Dividends and dividend-paying stocks are getting renewed attention in recent months. This brief white paper seeks to survey the dividend paying stock questions and issues and provide some observations and historical data.

Dividend policy is a matter of capital structure in that companies use dividends to repatriate cash to shareholders or choose not to pay dividends in order to reinvest in their business. Some companies even borrow to sustain or increase dividends as part of a decision to include more debt in their capital structures, others just to sustain dividends in down years.

In general, mature, slower-growing companies tend to pay regular dividends, while younger, faster-growing companies would rather reinvest the money toward growth. Some market pundits claim that dividends are irrelevant to the overall performance of a stock. On the theoretical side, Franco Modigliani and Merton Miller posited in their famous article on the “irrelevance” of dividend policy, that the underlying expected earnings and cash flow of companies, not their dividend payouts, determine market values. However, back-tested history indicates that public companies with dividends (especially rising dividends) produce higher overall returns for their shareholders and experience lower volatility over a long-term investment horizon. Rising dividends over an extended period indicates efficient capital management, as well as sufficiently strong cash flow and profits to support the growing dividend payouts.

Rising dividends over the long-term indicates that a company is able to withstand changing economic conditions. A company that can effectively get through the up-anddown cycles of the market and maintain its rising dividends clearly is well-managed and will provide dividend income, dividend growth and asset appreciation. Like so many things in stock market analysis, there are no standards in dividend analysis. However, many would argue that a company that can maintain a 25-year record of consecutive dividends without a cut is a Dividend Aristocrat. Reinvesting rising dividends from good quality growing companies can have a significant positive impact on a portfolio. Didn’t Albert Einstein coin the phrase that compound interest is the eighth wonder of the world?

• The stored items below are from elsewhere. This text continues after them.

First-principles data

Crystal & Space group & lab value & Theory & Remark & Result \\
\hline
At2Cs & #139 & - & HSE06 & - & calculated Eg (direct) 1.86 eV; calculated SOC-corrected band gap 1.34 eV; calculated direct band gap with SOC 1.34 eV \\
O5Sc2Sr2 & #123 & - & HSE06 & - & calculated Eg (direct) 3.50 eV; calculated SOC-corrected band gap 3.50 eV \\
SrGaCmO4 & I4mm & - & HSE06 & - & calculated Eg (direct) 4.99 eV; calculated SOC-corrected band gap 4.66 eV \\
LiO2Tl & #141 & - & HSE06 & - & calculated Eg (direct) 2.52 eV; calculated SOC-corrected band gap 1.22 eV; calculated direct band gap with SOC 2.51 eV \\
HPS2 & #33 & - & r2SCAN+rVV10 & - & calculated Eg (direct) 2.86 eV \\
perovskite CrO3Tb & - & band gap 3.27 eV (powder, UV-Vis diffuse reflectance) & HSE06 & 4f levels left out & calculated Eg (direct) 4.50 eV \\
HfO4Zr & #65 & - & GW (G0W0@r2SCAN) & - & calculated Eg (direct) 5.84 eV; quasi-particle pole strength at the valence band top 0.77; Z_CBM 0.81; calculated SOC-corrected band gap 5.84 eV; calculated direct band gap with SOC 5.84 eV \\
NaBaVF6 & P312 & - & HSE06 & - & calculated Eg (direct) 3.75 eV \\
KO8S2Tc & #148 & - & r2SCAN & - & calculated Eg (direct) 0.73 eV \\
Ru(CO)6(BF4)2 & I4/m & - & r2SCAN+rVV10 & - & calculated Eg (direct) 5.77 eV \\
Cd5Cl11Cs & #12 & - & HSE06 & - & calculated Eg (direct) 4.61 eV; calculated SOC-corrected band gap 4.44 eV \\
CuZnCoF6 & C2/c & - & HSE06 & - & calculated Eg (direct) 3.33 eV \\
AsBaO6Te & #149 & - & HSE06 & - & calculated Eg (direct) 3.46 eV \\
Rb2PaCl6 & P-3m1 & - & HSE06 & - & calculated Eg (direct) 3.38 eV \\
cubic double perovskite Ba2MgO6W & - & - & GW (G0W0@r2SCAN) & - & calculated Eg (direct) 4.85 eV; quasi-particle pole strength at the valence band top 0.76; Z_CBM 0.81; calculated SOC-corrected band gap 4.76 eV; calculated direct band gap with SOC 4.83 eV \\
CsK3Te6U2 & #12 & - & HSE06 & - & calculated Eg (direct) 1.90 eV \\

Calculated properties

formula; symmetry; system; method; work function φ [eV]
Cs₂La₆Te₉; #193; (0001)-oriented surface; r²SCAN+rVV10; 1.29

First-principles data

Formula  Space group  System  Method  Remark  Surface energy σ [J/m^2]
orthorhombic barium chloride(0 0 1) slab  No. 62  t$_{film}$ = 4.7 Å  rev-vdW-DF2  doubtful: it includes the strain energy of another functional's geometry  0.28
tetragonal CuBS$_2$(1 1 0) slab  No. 122  t$_{film}$ = 5.3 Å  DFT (PBE)  doubtful: it includes the strain energy of another functional's geometry  0.22
Ga2TeSe  R-3m  (11-20) surface, 5.9 Å film  DFT (PBEsol)  -  0.51
monoclinic Ti$_5$NbN$_6$(1 0 0) slab  No. 12  t$_{film}$ = 6.4 Å  MACE-MPA-0 (machine-learned potential)  -  1.35
L10 AuCu(1 1 0) slab  No. 123  t$_{film}$ = 10.1 Å  DFT (PBEsol)  doubtful: it includes the strain energy of another functional's geometry  1.46
orthorhombic Ta$_2$NbGe$_6$(0 0 1) slab  No. 21  t$_{film}$ = 20.3 Å  vdW-DF-cx  doubtful: it includes the strain energy of another functional's geometry  2.07
orthorhombic CoNiGe$_2$(0 1 0) slab  No. 26  t$_{film}$ = 17.8 Å  DFT (LDA)  doubtful: it includes the strain energy of another functional's geometry  2.23
orthorhombic CoNiB$_2$(1 0 0) slab  No. 31  t$_{film}$ = 5.9 Å  r²SCAN+rVV10  doubtful: it includes the strain energy of another functional's geometry  3.32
Simulation summary

## RbMgAgTe₂ [I4̄m2]
DD-r²SCANH results
theoretical E_g^dir: 3.018 eV

## RbIF₆ [R3̄]
HLE16 results
theoretical E_g^dir: 4.428 eV

## GaAl4N5 [I-4]
DD-PBE0 results
theoretical E_g^dir: 5.482 eV

## Cs₂K₂ZnAs₂ [R3̄m], constrained to the Cs₂K₂ZnSb₂ lattice
DD-r²SCANH results
theoretical E_g^dir: 1.719 eV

AlGa$_2$InTe$_4$ (space group P3m1) by r²SCAN -> hole effective mass (harmonic mean over directions) 0.252 m_0
InN$_2$Sc (space group R-3m), +2.4% biaxial strain in the (0001) plane by PBEsol -> calculated direct gap E$_g$,dir 2.124 eV
CdHgSSe (space group R3m) by r²SCAN -> calculated direct gap E$_g$,dir 0.210 eV
AsGePPb (space group R3m) by rev-vdW-DF2 -> electronic density of states near the Fermi level (within about 0.2 eV) 0.340 states/eV per atom, average electron speed at the Fermi level 8.783 10⁵ m/s
BiSb$_3$Se$_4$Te$_2$ (space group Pm), +1.6% biaxial strain in the (001) plane by PBE+D3(BJ) -> strain-induced change in total energy 3.233 meV/atom, ⟨σ$_∥$⟩ (tension positive) 1.192 GPa
antiperovskite InNSc$_3$ by AM05 (remark: doubtful) -> DOS at the Fermi level 0.461 states/eV per atom
GeO$_4$Si (space group Cmmm), +1.6% biaxial strain in the (001) plane by GW (G0W0 from PBE) -> calculated energy gap 4.8 eV
Co4B3 (space group C2/c), -0.5% uniaxial strain along [100] by PET-OMat-S (machine-learned potential) -> mean atomic volume 8 Å3/atom
MoSSe$_7$W$_3$ (space group P3m1), +1% biaxial strain in the (0001) plane by GFN1-xTB (tight binding) -> calculated energy gap 1.2 eV
CdSeSnTe (space group Pmm2) by PET-MAD-S 1.6 (machine-learned potential) (remark: without LO-TO splitting) -> highest optical phonon frequency at Γ 160 cm-1
CoFeNi (space group Amm2), +1.5% biaxial strain in the (001) plane by PBEsol -> mean atomic volume 11 Å3/atom
SnGe (space group Fmmm), +4.5% biaxial strain in the (001) plane by PBE -> distance from Sn to its farthest first-shell neighbor 3.317 Å, strain along the (001) plane normal -6.361 %
In$_2$N$_3$Y (space group P-3m1) by PW91 (remark: doubtful) -> hole effective mass (harmonic mean over directions) 0.665 m_0
Cu$_2$GaInO$_4$ (space group P-3m1), -1.2% biaxial strain in the (0001) plane by PBE -> mean atomic volume 13 Å3/atom
AsIn$_4$Sb$_3$ (space group P-4m2) by SevenNet-l3i5 (machine-learned potential) (remark: without LO-TO splitting) -> highest optical phonon frequency at Γ 190 cm-1
Pb$_5$SeTe$_4$ (space group R-3m) by PBEsol (remark: doubtful) -> hole effective mass (harmonic mean over directions) 0.106 m_0
PtSi$_2$Zr (space group Pmn2$_1$), -2.4% biaxial strain in the (010) plane by PET-OMat-S (machine-learned potential) -> mean atomic volume 16 Å3/atom
AlAs$_4$B$_3$ (space group P-43m) by RPBE+D3 -> hole effective mass (harmonic mean over directions) 0.220 m_0
AlBN$_2$ (space group Pm), -1.2% biaxial strain in the (001) plane by HSE06@PBE -> calculated energy gap 2.6 eV
Cr$_2$O$_{15}$Rh$_3$Sr$_6$ (space group R32) by r²SCAN -> magnetization M 0.1 μB per atom
8H-zinc(II) sulfide (space group P6$_3$mc), -0.8% biaxial strain in the (0001) plane by LDA -> hole effective mass (harmonic mean over directions) 0.413 m_0; vs experimental value: unstrained ZnS (phase not stated): hole mass = 0.58 m_e
GeN$_8$Si$_3$SnZr (space group R3m), -1.2% uniaxial strain along [0001] by r²SCAN -> calculated energy gap 1.5 eV
AlBGaN$_3$ (space group P3m1) by HSE06 -> calculated energy gap 1.3 eV
B$_2$K$_3$NbO$_{12}$Ta$_2$ (space group Amm2) by SevenNet-l3i5 (machine-learned potential) -> mean atomic volume 14 Å3/atom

Ga1 Mg1 Ru1 (Pmmm), biaxial ε_∥ = +1.6%, (100) plane; r2SCAN; longest Ru–X distance (X = first-shell neighbor): 2.909 Å; out-of-plane strain normal to (100): -1.395 %
ZrSHCl (R3m), +2.4% uniaxial strain along [1-100]; HSE06+D3(BJ); volume per atom: 16.3 Å^3/atom
S2 Se2 Te2 Zr3 (Cm); MN15-L; N(E) within ~0.4 eV of E_F: 0.198 states/eV per atom
Al1 Ca2 La1 N1 (P4/mmm), using the Ca2LaInN cell parameters; rev-vdW-DF2; N(E) within ~0.2 eV of E_F: 1.033 states/eV per atom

Computed values

CrNbO4 [I-4m2, #119], biaxially strained by -0.5% in the (110) plane by GGA-PBEsol -> volume 11.8 Å³/atom
AgCu7O4 [P2/m, #10] by r²SCAN+rVV10 -> volume 13.3 Å³/atom
AlWN2 [Imm2, #44] by PET-OMat-S (machine-learned potential) -> volume 9.6 Å³/atom
NbV2C2Sn [Imm2, #44], pressure: 3 GPa by r²SCAN -> volume 15.3 Å³/atom
Cu2CdSnO4 [C2/m, #12], biaxially strained by +1.5% in the (001) plane by PBE+U+D3(BJ) -> volume 14.6 Å³/atom
CuNi3 [I4/mmm], at 6 GPa by PET-OMat-S (machine-learned potential) -> volume 10.7 Å³/atom
Ir2GaBi [P-6m2, #187] by PET-OMAD-S (machine-learned potential) -> volume 18.7 Å³/atom
NbWCN [P3m1, #156] by GGA-PBEsol -> volume 10.5 Å³/atom
Sc3SbTe6 [R3m] by DFT-LDA -> volume 28.7 Å³/atom
InBr [Cmcm], -2% uniaxial strain along [100] by DFT-LDA -> volume 28.3 Å³/atom; vs measured: unstrained InBr (Cmcm): volume = 32.67 Å³/atom (diffraction)
Zn2SSe [P63mc, #186] by PET-MAD-S 1.6 (machine-learned potential) -> volume 21.1 Å³/atom
LiRhO2 [Fd-3m, #227] by revPBE -> volume 10.1 Å³/atom
HfZr3Se8 [P-4m2, #115] by GGA-PBE -> volume 24.2 Å³/atom
Al6P5As [P3m1, #156] by PBE+D3 -> volume 21.0 Å³/atom
LaSb5O12 [R-3m, #166] by revPBE -> volume 15.5 Å³/atom; vs measured: volume = 13.96 Å³/atom (293 K, diffraction)
Nb2AsP [Imm2, #44] by PET-OMAD-S (machine-learned potential) -> volume 16.4 Å³/atom
EuPtIn [Pnma] by PBE+U -> volume 24.5 Å³/atom
Si5Ge3 [P-43m, #215], pressure: 1 GPa by r²SCAN -> volume 20.8 Å³/atom
YMoSi [P4/nmm, #129] by GGA-PBEsol -> volume 18.9 Å³/atom
orthorhombic tridymite (SiO2) [C2221, #20] by PET-MAD-S 1.6 (machine-learned potential) -> volume 14.8 Å³/atom; vs measured: volume = 15.08 Å³/atom (diffraction)
MoGeSi [I4mm, #107] by GGA-PBE -> volume 14.5 Å³/atom
CdAl2SnO6 [P-3m1, #164], biaxially strained by -1.5% in the (0001) plane by DFT-LDA -> volume 11.1 Å³/atom
AuAlCl4 [C2/m] by PBEsol+D3 -> volume 20.8 Å³/atom
ZrNbCN [P4/mmm] by GGA-PBEsol -> volume 11.4 Å³/atom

Simulation summary

AlBiGe [P1] by r2SCAN+rVV10 -> volume 25.3 Å³/atom
Co3B2 [Pnnm] by r2SCAN -> volume 8.3 Å³/atom
CoGa2PtTe6 [Pm] by r2SCAN+rVV10 -> volume 26.2 Å³/atom
CoMn2S3 [P-4m2] by r2SCAN+rVV10 -> volume 19.8 Å³/atom
Ba3Sn3N4 [P21] by r2SCAN -> volume 26.3 Å³/atom
MnS3Sr2 [Pmn21] by r2SCAN -> volume 25.6 Å³/atom
BiTa7 [Pm-3] by r2SCAN -> volume 18.8 Å³/atom
BiNbSe4 [P63/mmc] by r2SCAN+rVV10 -> volume 25.4 Å³/atom
Br7IrPt [P-1] by r2SCAN+rVV10 -> volume 26.8 Å³/atom
O7Ru2Zr [P21/c] by r2SCAN+rVV10 -> volume 10.9 Å³/atom
F2MgMn2Na2P2 [I4/mmm] by HSEsol -> volume 15.0 Å³/atom
HgTa4O11 [Ima2] by HSEsol -> volume 12.2 Å³/atom
VCoRuSi [P4/nmm] by r2SCAN -> volume 12.1 Å³/atom
AuCs4InSn3 [Cc] by r2SCAN -> volume 43.6 Å³/atom
Hf2MnIr [Fm-3m] by r2SCAN -> volume 16.5 Å³/atom
Ba3Fe4Zn2As4P2 [I4/mmm] by r2SCAN -> volume 21.3 Å³/atom
TiNb [Pm-3m] by r2SCAN -> volume 17.7 Å³/atom
AsFeLi [P4/nmm] by r2SCAN -> volume 15.7 Å³/atom; vs experimental value: volume 14.94 Å³/atom (100 K, diffraction)
Mn2Pd3S6 [Pmma] by r2SCAN -> volume 21.3 Å³/atom
Y2Cr3Sn5 [Pmma] by r2SCAN -> volume 22.5 Å³/atom
ThC [R-3m] by r2SCAN -> volume 19.1 Å³/atom; vs experimental value: ThC (Fm-3m): volume 24.46 Å³/atom (diffraction)
Bi4O6S4 [P-1] by r2SCAN+rVV10 -> volume 18.1 Å³/atom
Al3B6H4LiO16 [R3m] by r2SCAN -> volume 6.8 Å³/atom
Ba2Mo2N4Sn [P1] by r2SCAN -> volume 20.9 Å³/atom
Sr3Y2P4 [Immm] by r2SCAN -> volume 29.9 Å³/atom
AlB [P2/m] by r2SCAN -> volume 10.8 Å³/atom
H4NdPd4 [I4/m] by r2SCAN+rVV10 -> volume 11.1 Å³/atom
S6Sb3Sc [P21/m] by r2SCAN+rVV10 -> volume 24.4 Å³/atom
C2Mn3N [P-6m2] by r2SCAN -> volume 8.3 Å³/atom
Pr2B4O8ICl [P-1] by r2SCAN+rVV10 -> volume 13.9 Å³/atom
Al2O5Si [Pbam] by r2SCAN -> volume 10.1 Å³/atom; vs experimental value: Al2O5Si (P-1): volume 9.13 Å³/atom (diffraction)
La12Ni6Sn [Im-3] by r2SCAN -> volume 28.2 Å³/atom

Computed values

PBEsol gives GeSiN2O (space group Cm, No. 8) (-2.25% biaxial strain parallel to (100), zero out-of-plane strain) a lowest zone-center optical phonon frequency (negative if imaginary) of 210.3 cm^-1, an average electronic part of the relative permittivity of 3.764 and a long-wavelength index of refraction (isotropic average) of 1.940.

First-principles data

At the AK13 level, In5Ga2Sb7 (space group I-4m2) (remark: doubtful: the gap is so narrow that the bands may be inverted) shows an electron effective mass m* of 0.02 m_e.

According to HSE06, ZnGaPO (space group Pca21) has an electron effective mass m* of 0.19 m_e.

According to r2SCAN, Pb4Cd2Se3S3 (space group C2) (remark: doubtful) has an electron effective mass m* of 0.19 m_e.

At the PBEsol level, CsSnTe3 (space group P-1) shows an electron effective mass m* of 0.57 m_e.

According to LDA, YSc2Al2N5 (space group Cm) has an electron effective mass m* of 0.30 m_e.

At the TASK level, HgGa2S2Se2 (space group C2) shows an electron effective mass m* of 0.22 m_e.

At the SCAN level, MgCd4Te5 (space group I-4m2) shows an electron effective mass m* of 0.10 m_e.

According to HSE06, In2GaAsPSb (space group Cm) has an electron effective mass m* of 0.04 m_e.

At the TASK level, GaAlSb2 (space group P21/m) (remark: doubtful) shows an electron effective mass m* of 0.21 m_e.

At the r2SCAN level, As2SiO5 (space group Cmc21) (remark: doubtful) shows an electron effective mass m* of 0.80 m_e.

At the PBEsol level, SrZn2Cl5F (space group Cm) shows an electron effective mass m* of 0.56 m_e.

At the PBEsol level, Pb6SiO8 (space group F-43m) shows an electron effective mass m* of 0.44 m_e.

At the TPSS level, LiYSSe (space group R3m) shows an electron effective mass m* of 0.44 m_e.

At the r²SCAN+D3(BJ)-ATM level, Mg2CdZnTe4 (space group Pmm2) shows an electron effective mass m* of 0.16 m_e.

At the MVS level, Mg3Zn3GeO8 (space group C2/m) shows an electron effective mass m* of 0.31 m_e.

According to LDA, rock-salt silver chloride has an electron effective mass m* of 0.25 m_e. Experiment gives AgCl (Fm-3m) an electron mass of 0.43 m_e (polaron mass, cyclotron resonance).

Computed values

Task: estimate the r2SCAN + SOC result for Ag2PdSnF8 [P-1] (remark: The undoped crystal's own electrons and holes change the coefficient by 10 μV/K or more up to 10¹⁸ per cm³ at 900 K, and the second set's often at heavier doping and lower temperature too. Those values hang on the gap, and on giving electrons and holes the same relaxation time. r2SCAN usually makes a gap too narrow. HSE06 gives these bands a gap of 2.94 eV; The holes are so heavy that they may hop rather than move in bands, which the calculation assumes).
Answer: thermoelectric power of the undoped crystal at 600 K -4 uV/K and thermoelectric power of the undoped crystal at 900 K 48 uV/K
Formula; Space group; Functional; Energy of mixing from In2GaAlSb4 and In2BAlSb4 in the Cm structure [meV/atom]
triclinic Al3 B2 Ga1 In6 Sb12; P1; DFT-PBEsol; -2.320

| Formula | Symmetry | System | Method | Result |
|---|---|---|---|---|
| In3BN4 | P63mc, #186 | - | hybrid DFT (HSE06) | calculated widest band gap in the vicinity of the Fermi level 1.176 eV; calculated ε(lowest unoccupied) − ε(highest occupied) 1.176 eV |
| zirconium indium sulfide Zr2InS4 | P2/m, #10 | V_Zr (q = 0) defect (site 1 of 2), 28-atom cell | DFT (r2SCAN) | average outward displacement of the defect's nearest neighbors 0.149 Å; max. displacement of host atoms 0.830 Å |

compound & symmetry & case & theory & result \\
\hline
Ga2 Sr1 Y1 Zn2 & C2/m & - & BEEF-vdW & density of states within about 0.4 eV of the Fermi level 0.398 states/eV per atom \\
Pt3Bi4Te2 & P31m & I substituting for Te, 1 in 6 & vdW-DF3-opt1 & density of states within about 0.4 eV of the Fermi level 0.456 states/eV per atom \\
Hf1 Pd2 Pt1 Te8 & P3m1 & neutral native Te interstitial (Te$_\text{i}$), 36-atom simulation cell & DFT (PBEsol) & density of states within about 0.4 eV of the Fermi level 0.429 states/eV per atom \\
Sr4MoAlO8 & Cmmm & - & r2SCAN meta-GGA & density of states within about 0.4 eV of the Fermi level 0.170 states/eV per atom; spin polarisation near the Fermi level 94.93 % \\
Bi1 La2 O2 & I4/mmm & B replacing O (B$_\text{O}$), B doping level: 10% & DFT (PBEsol) & density of states within about 0.4 eV of the Fermi level 0.240 states/eV per atom \\
B6 Hf1 Zr2 & P$\bar{3}$1m & neutral Zr vacancy defect (Vac$_\text{Zr}$), 27-atom simulation cell & DFT (PBEsol) & density of states within about 0.4 eV of the Fermi level 0.180 states/eV per atom \\
Co2AlSi2 & P-3m1 & Ru substituting for Al, 1 in 6 & v2-sregTM & density of states within about 0.4 eV of the Fermi level 0.403 states/eV per atom; spin polarisation near the Fermi level -6.20 %; net spin moment of the cell 2.948 μB; largest spin moment on one atom 1.335 μB \\
Ni1 Sn1 Zr4 & P4/mcc & Pb replacing Sn (Pb$_\text{Sn}$), 1 of 4 replaced & HSE06 hybrid DFT & density of states within about 0.4 eV of the Fermi level 0.799 states/eV per atom \\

First-principles data

Formula; Space group; Method; Largest on-site spin moment [μ_B]
cubic LiSrTiH6; F-43m, no. 216; PBEsol; 0.725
{"compound": "AlAsGaSb", "space_group": "Pmm2", "system": "substitutional C impurity at the As site (C(As)), 1 in 8", "method": "DFT (PBEsol)", "theoretical gap between filled and empty levels [eV]": 0.000}
{"compound": "Ba2CoO4", "space_group": "Pnma", "method": "DFT (PBEsol)", "remark": "not the ground state", "theoretical gap between filled and empty levels [eV]": 0.246}
{"compound": "ordered Ge0.7Si0.3", "space_group": "R3m", "system": "neutral Ge-site vacancy (V(Ge)) (site 5 of 7), 30-atom cell", "method": "DFT (PBEsol)", "theoretical gap between filled and empty levels [eV]": 0.000}
{"compound": "GeLiO5Ta", "space_group": "C2/c", "system": "substitutional Co impurity at the Li site (Co(Li)), 1 in 4", "method": "DFT (PBEsol)", "theoretical gap between filled and empty levels [eV]": 0.690}
{"compound": "aluminum monoxycarbide (Al2CO)", "space_group": "Ima2", "method": "DFT (r2SCAN)", "theoretical gap between filled and empty levels [eV]": 0.180}
{"compound": "K2PtCl4", "space_group": "P4/mmm", "system": "Sb substituting for Pt, 1 in 4", "method": "DFT-LDA", "theoretical gap between filled and empty levels [eV]": 0.445}
{"compound": "WMoS2Se2", "space_group": "P-6m2", "system": "neutral Mo vacancy, 24-atom cell", "method": "PBE+D3(BJ)", "remark": "doubtful: the moment doesn't fit the electron count, so bands are partly filled on this k-mesh", "theoretical gap between filled and empty levels [eV]": 0.000}
{"compound": "Al2NP", "space_group": "P3m1", "system": "Ga substituting for Al (3-fold site), 1 in 18", "method": "hybrid DFT (HSE06)", "theoretical gap between filled and empty levels [eV]": 0.110}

Dividend paying stocks provide a way for investors to get paid during rocky market periods, when capital gains are hard to achieve. Dividend-paying stocks, on average, tend to be less volatile than non-dividend paying stocks. And a dividend stream, especially when reinvested to take advantage of the power of compounding, can help build wealth over time. However, dividends do have a cost. A company cannot payout dividends to shareholders without affecting its market value. Cash that a company pays out to shareholders is cash that is no longer part of the asset base of the corporation. This cash can no longer be used to reinvest and grow the company. A stock price adjusts downward when a dividend is paid.